With the 2020 WSOP schedule having recently been finalized, this edition of Flashback Friday is going all the way back to a time when things were much simpler — 2019. Last year’s WSOP certainly had its fair share of controversial moments (shout out to the naked dude), but none more so than a hand involving eventual runner-up Dario Sammartino on Day 7 of the Main Event.
Sammartino had quite an incredible World Series of Poker in 2019., finishing runner-up to Hossein Ensan in the Main Event in Las Vegas for $6 million. The Italian high roller then traveled to Rozvadov, Czech Republic in October for another deep run, this time a fourth-place finish in the WSOP Europe Main Event for €341,702.
But he had one moment in Vegas that some were critical of, while others felt the blame was on Jack Effel, the tournament director. We’ll let you be the judge on who was in the wrong here.
You Make the Call
With the blinds at 400,000/800,000 and 11 players remaining in the 2019 Main Event — two spots from the elusive final table — Sammartino and Nick Marchington played one of the biggest pots up to that point. And the hand was also arguably the most controversial all series.
Sammartino entered the hand with the biggest stack at the table (62 million) and Marchington, with 22 million, doubled-up against the eventual runner-up with pocket queens against pocket 10’s. But it’s questionable if he should have received a full double-up. Joe Ingram analyzed the situation and shared the hand on his popular YouTube channel.
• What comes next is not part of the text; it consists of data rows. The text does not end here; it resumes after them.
A fitted model's guesses for materials that may not exist

We ran ML-DFT-HSE06 on C10H15BrO in P21 and found that its estimated band gap is 5.24 eV.
We ran ML-DFT-HSE06 on Tutton salt Rb2Co(SO4)2·6H2O and found that its estimated band gap is 5.27 eV.
When La2PrGdS6 in R-3c is calculated with ML-HSE06+D3 (remark: 4f levels left out), the estimated band gap is 3.36 eV.
We ran ML-DFT-HSE06 on orthorhombic Ba2AlSbTe5 in Cmc21 and found that its estimated band gap is 1.50 eV.
We ran ML-DFT-HSE06 on monoclinic NpUO6Br2 in C2/m and found that its estimated band gap is 1.67 eV.
When BaW13O18 in Pm is calculated with ML-DFT-HSE06, the estimated band gap is 0.35 eV.
When Be2MnCl6 in C2/c is calculated with ML-DFT-HSE06, the estimated band gap is 5.76 eV.
When orthorhombic Sr3IBr5 in Cmmm is calculated with ML-DD-r²SCANH with spin-orbit coupling, the estimated band gap is 6.60 eV.
We ran ML-DFT-HSE06 on monoclinic HgCd24Zn7O32 in Cm and found that its estimated band gap is 1.08 eV.
We ran ML-DFT-HSE06 on orthorhombic MgCl5 in Cmcm and found that its estimated band gap is 0.31 eV.
We ran ML-DFT-HSE06 on monoclinic Gd4O4Se3 in Cm and found that its estimated band gap is 2.23 eV.
When monoclinic ordered CuAlSe0.5S1.5 in C2 is calculated with ML-GW (G0W0 from r²SCAN), the estimated band gap is 2.54 eV.
We ran ML-DFT-HSE06 on rhombohedral MgVFe4PbO11 in R3 and found that its estimated band gap is 1.51 eV.
When monoclinic Na7Zn2Cd2P5 in C2/m is calculated with ML-DFT-HSE06, the estimated band gap is 1.21 eV.
When rhombohedral Rb2PtPo2 in R-3 is calculated with ML-DD-r²SCANH with spin-orbit coupling, the estimated band gap is 1.21 eV.
We ran ML-DFT-HSE06 on rhombohedral Rb9Ag3P4S12 in R-3m and found that its estimated band gap is 3.20 eV.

CaMnAl2O6 in #14 by ML-r2SCAN+U shifted to the HSE06 gap -> index of refraction along c at a wavelength of 589 nm 2.08
Y6P2TeS3 in #12 by ML-DFT-r2SCAN -> max. plasma freq. 3.95 eV
Fe3CoSb4 in #10 by ML-DFT-r2SCAN -> 633 nm reflectance 52.3 %
Be2Zn3Ni3S8 in #180 by ML-DFT-r2SCAN -> average LO phonon energy 35.8 meV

Values estimated by a neural network

We ran ML-r2SCAN on monoclinic Rb2Cu(HfO3)2 (C2/m, #12) and found that its m_e* is 13.7 m_0.

We ran ML-r2SCAN+rVV10 on orthorhombic KGdMnS3 (Cmcm, #63) and found that its m_e* is 4.0 m_0.

When triclinic Mn2(CO3)3 (manganic carbonate) (P-1, #2) is calculated with ML-r2SCAN+U, the m_e* is 3.4 m_0.

When Ba3CoIrO6 (R-3c) is calculated with ML-r2SCAN, the m_e* is 9.8 m_0.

Sammartino initially raised to 1.7 million and then Marchington moved in for 22.2 million. But the dealer, after counting Marchington’s stack, announced the all-in bet was to 17.2 million. Her miscount may have caused Sammartino to call with the worst hand instead of folding. We’ll never know if that’s accurate or not, however.
Sammartino, once he saw the hand he was up against — queens — argued that his call shouldn’t have been binding since the dealer announced the wrong amount. But Effel ruled the 22.2 million call stands and wouldn’t budge.
Many poker fans on social media felt Dario would have called the full amount regardless and was only upset once he saw Marchington’s cards. They might be right, or they might be wrong. That’s something we can all argue until we’re black and blue in the face, but none of us can prove our stance. Only Sammartino knows the truth.
Marchington went on to win the hand and became the chip leader at the table on his way to a seventh-place finish for $1,525,000. Sammartino took a hit from the controversial hand but it all worked out in the end as he left the WSOP $6 million richer.